Exercise instructions →
List the constraints that the text on fuzzy logic in GIS analysis gives for the house Mrs X could be looking for.

Supplied text →
BEGIN
A GIS for Decision Support would normally involve integration of images, spatial layers, attribute information and an inference based on these. The different spatial layers may combine in a non-linear way and moreover the information obtained from each layer may be inaccurate or uncertain to various degrees. These uncertainties should be taken into consideration when the various items of information are combined without which the decision-making process might lead to inaccurate decisions. Hence, we propose to use Fuzzy Inferencing to handle uncertainties such as sharp class boundaries, measurement uncertainties, linguistic knowledge, and inherent uncertainty due to mixture of classes.

A Decision Support System means a system that aids in making decisions and involves goals and constraints that need to be met. This could also be termed a Multi-Criteria Analysis system, i.e., a system that involves satisfying a set of criteria or constraints. This system could be called a Fuzzy Decision support System if the criteria involved are fuzzy in nature. For example, Mrs X, could be looking for a house to buy and she might have various constraints such as `a house within a mile from a highway exit, within 15 minutes walking distance from a School, that which costs around $300,000, a house that is not within a flood zone, a house that is on gentle slope etc. A multi-criteria analysis involves selecting features that satisfy a certain set of criteria.

There is a lot of work done on Error analysis in GIS and most of these deal with errors in the data which occur mainly due to the source of the data. While there has been a lot of emphasis on these types of error, there is another class of errors that find their way into analysis and these are mostly neglected. In fact, we believe that even if we have highly accurate data, we cannot achieve accurate results or make accurate decisions unless the analysis is done accurately. Analysis techniques in conventional GIS software do not consider for logical inaccuracies i.e., inaccuracies that arise due to human thinking, perception, vague concepts, unreliable measurements, lexical imprecision, etc., and assume that all variables in a problem are well-defined. GIS is mostly used to handle real-world problems and in reality, no real world decision-making problem can have precise variables. In fact, much of human reasoning is approximate rather than precise in nature. A simple example would be in proximity analysis, wherein we would like to extract certain spatial features that exist within a particular distance, say for example, 1 mile. A conventional GIS software when instructed to do this proximity search, will extract features that are exactly within a mile. But, if there is a feature of interest even as close to the boundary as 1.0000001 mile, these software cannot locate it. This is a serious logical error that is not handled in conventional methods of GIS analysis. With the ever increasing demand for accurate results, there is a demand for making the analysis intelligent, rather than it being able to perform strictly just what was insructed. Hence, what is needed is a Fuzzy proximity analysis that can handle the situation intelligently. Similarly, there are also other logical and numerical uncertainties that have to be considered for an efficient GIS analysis. Moreover, all the criteria involved in the analysis may not equally influence a decision and hence the relative importances of the criteria should also be considered. Fuzzy Reasoning provides an easy way of incorporating the relative importances. This paper explains some of the inaccuarcies that are seen in a multicriteria analysis and the methods to handle them using Fuzzy Logic.
END
Record excerpts →
BEGIN
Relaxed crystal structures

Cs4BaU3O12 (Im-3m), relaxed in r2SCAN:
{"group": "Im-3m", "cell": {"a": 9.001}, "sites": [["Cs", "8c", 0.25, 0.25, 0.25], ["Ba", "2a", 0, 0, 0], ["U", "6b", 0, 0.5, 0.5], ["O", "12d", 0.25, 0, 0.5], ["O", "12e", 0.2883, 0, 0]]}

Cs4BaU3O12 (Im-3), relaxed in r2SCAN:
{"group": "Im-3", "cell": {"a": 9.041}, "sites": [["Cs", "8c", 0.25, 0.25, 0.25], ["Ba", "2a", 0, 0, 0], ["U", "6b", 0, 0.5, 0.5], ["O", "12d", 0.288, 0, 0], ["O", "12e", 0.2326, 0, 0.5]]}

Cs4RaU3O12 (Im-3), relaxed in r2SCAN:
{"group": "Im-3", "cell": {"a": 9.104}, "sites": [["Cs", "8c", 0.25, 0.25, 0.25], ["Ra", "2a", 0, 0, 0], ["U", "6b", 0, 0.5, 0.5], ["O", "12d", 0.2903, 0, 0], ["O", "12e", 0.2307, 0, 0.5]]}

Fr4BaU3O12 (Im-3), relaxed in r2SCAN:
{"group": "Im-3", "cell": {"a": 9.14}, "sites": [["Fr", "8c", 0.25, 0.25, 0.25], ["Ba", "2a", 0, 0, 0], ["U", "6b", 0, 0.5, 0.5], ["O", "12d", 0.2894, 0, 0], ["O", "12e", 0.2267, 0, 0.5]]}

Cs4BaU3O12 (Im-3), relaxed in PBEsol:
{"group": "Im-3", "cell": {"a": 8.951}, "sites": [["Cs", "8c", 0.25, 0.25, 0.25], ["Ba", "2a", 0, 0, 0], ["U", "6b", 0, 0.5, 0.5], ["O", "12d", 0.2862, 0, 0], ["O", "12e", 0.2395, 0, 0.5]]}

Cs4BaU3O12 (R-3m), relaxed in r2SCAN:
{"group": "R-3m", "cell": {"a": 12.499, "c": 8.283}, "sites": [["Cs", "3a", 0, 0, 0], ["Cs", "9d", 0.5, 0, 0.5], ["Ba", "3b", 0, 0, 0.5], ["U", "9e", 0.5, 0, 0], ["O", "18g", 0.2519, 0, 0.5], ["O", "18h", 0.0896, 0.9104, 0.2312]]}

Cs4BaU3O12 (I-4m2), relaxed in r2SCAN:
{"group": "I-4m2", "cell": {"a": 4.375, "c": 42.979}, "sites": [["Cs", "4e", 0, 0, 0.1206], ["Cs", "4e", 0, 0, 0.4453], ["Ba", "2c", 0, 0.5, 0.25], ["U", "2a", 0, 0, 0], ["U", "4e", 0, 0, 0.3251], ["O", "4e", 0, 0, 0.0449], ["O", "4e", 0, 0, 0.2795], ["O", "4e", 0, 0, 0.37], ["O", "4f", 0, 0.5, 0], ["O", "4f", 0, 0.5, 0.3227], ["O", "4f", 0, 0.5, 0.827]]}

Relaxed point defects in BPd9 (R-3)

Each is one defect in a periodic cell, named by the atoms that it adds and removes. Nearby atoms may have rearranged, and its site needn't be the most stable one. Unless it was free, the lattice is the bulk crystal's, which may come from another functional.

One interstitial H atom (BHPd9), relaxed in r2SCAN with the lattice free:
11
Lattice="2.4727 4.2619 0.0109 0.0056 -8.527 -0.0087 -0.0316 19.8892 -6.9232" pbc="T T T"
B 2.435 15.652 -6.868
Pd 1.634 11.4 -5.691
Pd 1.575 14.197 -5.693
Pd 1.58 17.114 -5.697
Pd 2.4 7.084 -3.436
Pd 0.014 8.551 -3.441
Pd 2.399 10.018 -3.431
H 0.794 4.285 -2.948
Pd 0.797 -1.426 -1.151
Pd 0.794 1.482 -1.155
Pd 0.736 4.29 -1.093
END
BEGIN
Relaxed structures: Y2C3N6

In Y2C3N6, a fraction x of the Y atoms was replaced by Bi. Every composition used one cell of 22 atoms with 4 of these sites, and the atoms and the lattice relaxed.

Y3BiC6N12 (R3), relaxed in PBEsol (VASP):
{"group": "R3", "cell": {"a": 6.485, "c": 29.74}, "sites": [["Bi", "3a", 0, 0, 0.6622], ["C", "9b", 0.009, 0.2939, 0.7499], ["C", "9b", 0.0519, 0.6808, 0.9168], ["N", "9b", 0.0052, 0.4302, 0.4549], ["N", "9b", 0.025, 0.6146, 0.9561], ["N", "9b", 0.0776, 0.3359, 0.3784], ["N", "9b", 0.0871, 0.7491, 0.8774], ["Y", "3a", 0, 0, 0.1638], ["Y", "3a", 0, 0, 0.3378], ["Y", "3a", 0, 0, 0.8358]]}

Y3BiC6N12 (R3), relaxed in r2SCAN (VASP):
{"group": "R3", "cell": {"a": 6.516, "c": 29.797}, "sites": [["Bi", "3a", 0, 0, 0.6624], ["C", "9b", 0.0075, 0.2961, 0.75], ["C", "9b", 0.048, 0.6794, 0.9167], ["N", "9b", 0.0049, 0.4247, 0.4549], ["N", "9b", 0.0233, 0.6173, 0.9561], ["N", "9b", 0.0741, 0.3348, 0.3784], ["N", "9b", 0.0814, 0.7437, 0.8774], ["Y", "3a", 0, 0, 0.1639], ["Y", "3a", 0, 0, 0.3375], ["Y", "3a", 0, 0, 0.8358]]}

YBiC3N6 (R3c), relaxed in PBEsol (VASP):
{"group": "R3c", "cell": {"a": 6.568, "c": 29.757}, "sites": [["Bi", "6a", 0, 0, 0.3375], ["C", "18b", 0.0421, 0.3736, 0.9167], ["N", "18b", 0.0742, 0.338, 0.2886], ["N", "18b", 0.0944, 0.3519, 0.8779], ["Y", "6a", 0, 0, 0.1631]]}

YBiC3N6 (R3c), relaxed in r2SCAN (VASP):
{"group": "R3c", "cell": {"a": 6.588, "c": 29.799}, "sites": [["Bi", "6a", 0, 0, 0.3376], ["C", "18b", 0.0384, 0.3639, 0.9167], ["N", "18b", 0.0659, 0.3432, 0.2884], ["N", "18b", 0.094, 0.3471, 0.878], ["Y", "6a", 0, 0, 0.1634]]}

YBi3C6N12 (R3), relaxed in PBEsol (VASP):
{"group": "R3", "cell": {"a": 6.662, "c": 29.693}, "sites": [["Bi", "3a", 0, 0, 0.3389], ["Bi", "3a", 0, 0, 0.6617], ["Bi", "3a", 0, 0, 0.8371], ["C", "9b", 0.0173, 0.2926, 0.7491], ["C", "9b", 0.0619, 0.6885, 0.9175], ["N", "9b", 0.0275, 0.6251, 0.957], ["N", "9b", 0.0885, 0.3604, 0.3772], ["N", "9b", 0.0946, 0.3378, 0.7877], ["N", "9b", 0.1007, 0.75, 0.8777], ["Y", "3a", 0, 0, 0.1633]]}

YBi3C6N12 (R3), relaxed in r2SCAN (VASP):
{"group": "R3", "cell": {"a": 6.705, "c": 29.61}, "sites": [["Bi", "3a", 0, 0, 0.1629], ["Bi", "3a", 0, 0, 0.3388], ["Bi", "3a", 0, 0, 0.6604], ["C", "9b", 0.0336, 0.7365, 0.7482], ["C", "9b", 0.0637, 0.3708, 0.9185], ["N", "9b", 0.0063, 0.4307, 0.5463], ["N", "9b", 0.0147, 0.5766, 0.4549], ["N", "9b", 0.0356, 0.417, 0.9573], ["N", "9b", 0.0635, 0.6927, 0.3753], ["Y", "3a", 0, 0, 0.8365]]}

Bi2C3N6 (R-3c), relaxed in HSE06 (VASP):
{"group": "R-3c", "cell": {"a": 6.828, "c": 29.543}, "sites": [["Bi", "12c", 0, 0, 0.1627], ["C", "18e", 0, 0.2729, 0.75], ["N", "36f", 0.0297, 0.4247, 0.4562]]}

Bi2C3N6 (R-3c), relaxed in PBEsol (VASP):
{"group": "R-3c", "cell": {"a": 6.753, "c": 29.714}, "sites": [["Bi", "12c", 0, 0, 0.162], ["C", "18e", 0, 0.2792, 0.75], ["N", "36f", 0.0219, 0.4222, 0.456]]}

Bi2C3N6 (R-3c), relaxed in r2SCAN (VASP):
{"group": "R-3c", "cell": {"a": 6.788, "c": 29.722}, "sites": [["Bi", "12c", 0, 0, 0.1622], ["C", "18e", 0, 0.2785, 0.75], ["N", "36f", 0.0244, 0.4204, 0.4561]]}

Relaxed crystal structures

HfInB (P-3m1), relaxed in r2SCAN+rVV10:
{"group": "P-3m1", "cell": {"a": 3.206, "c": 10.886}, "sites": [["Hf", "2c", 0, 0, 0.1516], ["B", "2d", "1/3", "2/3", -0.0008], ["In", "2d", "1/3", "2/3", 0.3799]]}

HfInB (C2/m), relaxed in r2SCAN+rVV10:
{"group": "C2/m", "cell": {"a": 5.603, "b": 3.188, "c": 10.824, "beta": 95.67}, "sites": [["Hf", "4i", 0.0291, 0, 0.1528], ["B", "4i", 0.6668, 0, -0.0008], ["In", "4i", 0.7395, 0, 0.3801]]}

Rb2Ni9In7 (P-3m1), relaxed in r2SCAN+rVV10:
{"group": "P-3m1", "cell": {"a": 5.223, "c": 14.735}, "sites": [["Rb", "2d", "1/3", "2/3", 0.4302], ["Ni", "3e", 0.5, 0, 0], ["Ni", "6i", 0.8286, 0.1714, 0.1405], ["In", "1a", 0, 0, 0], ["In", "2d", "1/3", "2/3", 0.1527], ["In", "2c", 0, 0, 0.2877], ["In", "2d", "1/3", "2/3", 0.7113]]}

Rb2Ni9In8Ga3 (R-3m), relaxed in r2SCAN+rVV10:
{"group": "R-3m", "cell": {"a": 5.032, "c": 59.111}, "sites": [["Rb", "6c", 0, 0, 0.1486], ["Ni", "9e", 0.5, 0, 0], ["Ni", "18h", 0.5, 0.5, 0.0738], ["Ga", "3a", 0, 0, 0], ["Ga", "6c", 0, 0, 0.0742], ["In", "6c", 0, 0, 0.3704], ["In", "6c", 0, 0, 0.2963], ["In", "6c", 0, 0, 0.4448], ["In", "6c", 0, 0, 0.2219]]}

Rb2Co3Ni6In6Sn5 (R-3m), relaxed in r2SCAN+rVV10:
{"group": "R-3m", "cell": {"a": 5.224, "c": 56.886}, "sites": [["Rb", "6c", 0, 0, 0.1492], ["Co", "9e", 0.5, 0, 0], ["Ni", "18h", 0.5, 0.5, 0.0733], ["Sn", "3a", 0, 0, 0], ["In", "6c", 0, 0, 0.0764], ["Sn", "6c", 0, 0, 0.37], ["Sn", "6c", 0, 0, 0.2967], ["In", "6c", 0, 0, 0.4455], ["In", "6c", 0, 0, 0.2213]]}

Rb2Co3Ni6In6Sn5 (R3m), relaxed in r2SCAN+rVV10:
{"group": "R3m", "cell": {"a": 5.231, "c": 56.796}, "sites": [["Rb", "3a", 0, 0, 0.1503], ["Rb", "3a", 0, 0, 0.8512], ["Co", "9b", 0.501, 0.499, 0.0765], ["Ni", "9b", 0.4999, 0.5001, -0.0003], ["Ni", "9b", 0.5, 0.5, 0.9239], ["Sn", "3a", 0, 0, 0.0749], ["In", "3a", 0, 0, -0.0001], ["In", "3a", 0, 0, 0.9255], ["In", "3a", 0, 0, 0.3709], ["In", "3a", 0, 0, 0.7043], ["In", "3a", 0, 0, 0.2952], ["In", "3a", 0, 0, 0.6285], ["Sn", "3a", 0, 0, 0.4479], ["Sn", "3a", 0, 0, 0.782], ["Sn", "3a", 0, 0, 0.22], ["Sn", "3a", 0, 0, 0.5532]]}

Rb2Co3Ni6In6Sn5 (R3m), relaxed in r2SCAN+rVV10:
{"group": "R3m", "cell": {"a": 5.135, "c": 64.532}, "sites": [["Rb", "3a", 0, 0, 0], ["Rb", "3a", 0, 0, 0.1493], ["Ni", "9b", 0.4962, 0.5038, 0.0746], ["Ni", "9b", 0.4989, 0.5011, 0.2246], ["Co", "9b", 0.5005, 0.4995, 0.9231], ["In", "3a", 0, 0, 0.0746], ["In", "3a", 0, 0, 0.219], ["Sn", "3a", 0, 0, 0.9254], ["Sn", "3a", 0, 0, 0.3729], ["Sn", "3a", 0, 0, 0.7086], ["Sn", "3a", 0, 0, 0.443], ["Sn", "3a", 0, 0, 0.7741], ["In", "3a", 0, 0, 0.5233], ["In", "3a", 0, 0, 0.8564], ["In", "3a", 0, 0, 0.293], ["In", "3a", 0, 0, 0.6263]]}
END
Exercise answer →
- Within a mile from a highway exit
- Within 15 minutes walking distance from a school
- Costs around $300,000
- Not within a flood zone
- On gentle slope